Shawcross was brought up in an intellectual milieu (his father, William Shawcross, and his mother, Marina Warner, are prominent writers). He studied first at the Ruskin School of Art, where he spent as much time in lectures as he did in the studio. Then he completed a master’s at the Slade, when he found himself as frequently in the science museum as an art gallery. “I met all my heroes there,” he says, “Charles Babbage, Ada Lovelace …”
His earliest rope machine, Yarn (one of two other rope sculptures also on display at Here East), was the artwork that introduced Shawcross to a wider public when it was shown at the prestigious New Contemporaries exhibition in 2001. But Umbilical, he says, the latest and possibly the last (“or at least the last for a while”) of the rope series, is his most ambitious.

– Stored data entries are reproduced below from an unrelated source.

Learned estimates of DFT results for real and hypothetical materials (not calculations)

[ML-r2SCAN+rVV10] a-SrO-SiO2-ZnO (38 mol% SiO2 and 13 mol% ZnO, balance SrO) (remark: a learned potential made the glass): Young's modulus = 64 GPa
[ML-DFT (r2SCAN)] AlCoMo (space group Cmcm): bulk modulus = 209 GPa
[an ML model of a dielectric-dependent hybrid+SOC] interface of Sr0.5Ca0.5TiO3 with AgNb0.25Sb0.75O3, pseudomorphic on LaGaO3(001) (remark: this method failed a lab check): hole barrier from the first layer into the second = -0.36 eV
[ML-r2SCAN+U] Mn3O12PdPt2 (space group C2/c) (remark: without LO-TO splitting): top optical phonon = 689 cm-1
[ML-r2SCAN+rVV10 with HSE06 band edges] SnSe(100) [Pnma]/MgTiO3(10-14) heterojunction: valence offset (film less substrate) = 3.74 eV
[ML-r2SCAN+rVV10 with HSE06 band edges] P-3m1 MgBr2(0001) on Pn-3m SiC2N4(100), fit 2: valence offset (film less substrate) = -0.10 eV
[ML-DFT (r2SCAN)] RbSe2Tb (space group R-3m), neutral V_Se defect, Se-rich: defect formation energy = 5.01 eV
[ML-DFT (r2SCAN)] InIrY (space group C2/m): energy of formation = -0.76 eV/atom
[an ML model of a dielectric-dependent hybrid+SOC] interface of KTaO3 with CaZrO3, pseudomorphic on BiAl0.25Sc0.75O3(001) (remark: this method failed a lab check): hole barrier from the first layer into the second = 0.24 eV
[ML-DFT (r2SCAN)] Au2Si2Sr (space group P4/nmm), neutral V_Si defect, Si-rich: defect formation energy = 0.46 eV
[ML-r2SCAN+rVV10] Ga(010) contact to 1L WSi2N4: unrelaxed work of separation = 0.26 J/m²
[ML-DFT (r2SCAN)] sodium lanthanum oxide (NaLaO2) (space group I41/amd), (101)-oriented surface: surface energy = 0.65 J/m2
[ML-DFT (r2SCAN)] W3La/a-SiO2 gate stack (remark: a learned potential made the glass): unrelaxed work of separation = 2.10 J/m²
[ML-r2SCAN+rVV10] Tl3GeF7 (space group Cm): hole mass = 1.90 m_e
[an ML model of a dielectric-dependent hybrid+SOC] interface of CaZr0.75Sn0.25O3 with LaAl0.5In0.5O3, pseudomorphic on PbZr0.25Hf0.75O3(001) (remark: this method failed a lab check): electron barrier from the first layer into the second = 0.20 eV
[ML-DFT (r2SCAN)] Cr2Rh8Zn (space group C2/m): energy of formation = -0.13 eV/atom
[ML-DFT (r2SCAN)] CoGaMgYZn3 (space group P4/nmm): plasma frequency = 3.79 eV
[ML-r2SCAN+rVV10] As10Cd3Ge3Sn2Zn2 (space group Pna21): estimated band gap = 0.24 eV
[ML-DFT (r2SCAN)] AlIn2N6Sr3Y(1-10) slab (space group P1): surface energy = 1.05 J/m2
[ML-r2SCAN+rVV10] BaSe4V (space group P21/c), temp. 300 K: isotopically pure lattice thermal conductivity = 0.81 W/(m K)
[ML-hybrid DFT (HSE06)] DyK2Sr7 (space group C2/c) (remark: 4f levels left out): estimated band gap = 0.00 eV
[ML-DFT (r2SCAN)] CrMnRu (space group Imma): plasma frequency = 3.63 eV
[ML-DFT (r2SCAN)] largely disordered Hf3Mo/a-HfO2 gate stack (remark: a learned potential made the glass; this method failed a lab check): effective work function = 3.55 eV
[an ML model of a dielectric-dependent hybrid+SOC] interface of β-(In0.125Ga0.875)2O3 with β-AlGaO3, pseudomorphic on β-Al0.25In0.25Ga1.5O3(001) (remark: this method failed a lab check): hole barrier from the first layer into the second = 0.08 eV
[ML-r2SCAN+rVV10] F12O4Ta3Tl2Y (space group P63/mmc): mean electron mass = 5.2 m_e
[ML-DFT (r2SCAN)] GeP2 (space group Pnma), (101) surface: ionization energy = 5.60 eV
[ML-DD-r2SCANH with spin-orbit coupling] CaCuGa2O4 (space group P-6m2): estimated band gap = 2.80 eV
[ML-r2SCAN+U] C21H24O11 (space group P1), H and C on each other's sites, charge: 0: energy to exchange two nearby atoms = 0.40 eV
[ML-r2SCAN+rVV10] two-layer HfTiS4 (remark: this method failed a lab check): work of separation = 0.291 J/m²
[ML-r2SCAN+rVV10] amorphous Sb8Sn8Se84 (remark: a learned potential made the glass): density = 4.61 g/cm³
[ML-hybrid DFT (HSE06)] CaO4Sr3 (space group Pmn21), Br_O defect (remark: further charges may be stable): transition level above valence band (+1/0) = 4.30 eV
[ML-HSE06+SOC] interface of ZnCdSe (Zn content 37.5%) with AlAsSb (Sb content 75%), pseudomorphic on AlAs0.4375P0.5625(001) (remark: this method failed a lab check): hole barrier from the first layer into the second = -1.31 eV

He first came up with the idea for it over a dinner with David Walsh, “a brilliant but eccentric number cruncher”, as Shawcross describes him, who having made a fortune by developing a bookie-beating gambling system, founded the Museum of Old and New Art in Tasmania. Umbilical will eventually have its permanent home there.
Walsh had been planning to buy one of the earlier rope machines. “But then,” Shawcross remembers, perhaps a little ruefully, “after a few too many glasses of wine I said: ‘What if I made a machine in which all the arms are different lengths and all the spools are different sizes, and all the gearing has no common denominator, so it never repeats?’”
“I want that one,” was Walsh’s answer, by which time Shawcross realised it was too late to go back. The rope machine which Walsh had initially wanted to purchase went into storage. It has not seen the light of day since, Shawcross says. Instead he found himself embarking on what he describes as a “ten-year odyssey, an epic quest” to make something that even Walsh, the man who was funding it, believed would be impossible. “He was like Zeus looking down upon me, a mere mortal, as I struggled with his challenge,” Shawcross says.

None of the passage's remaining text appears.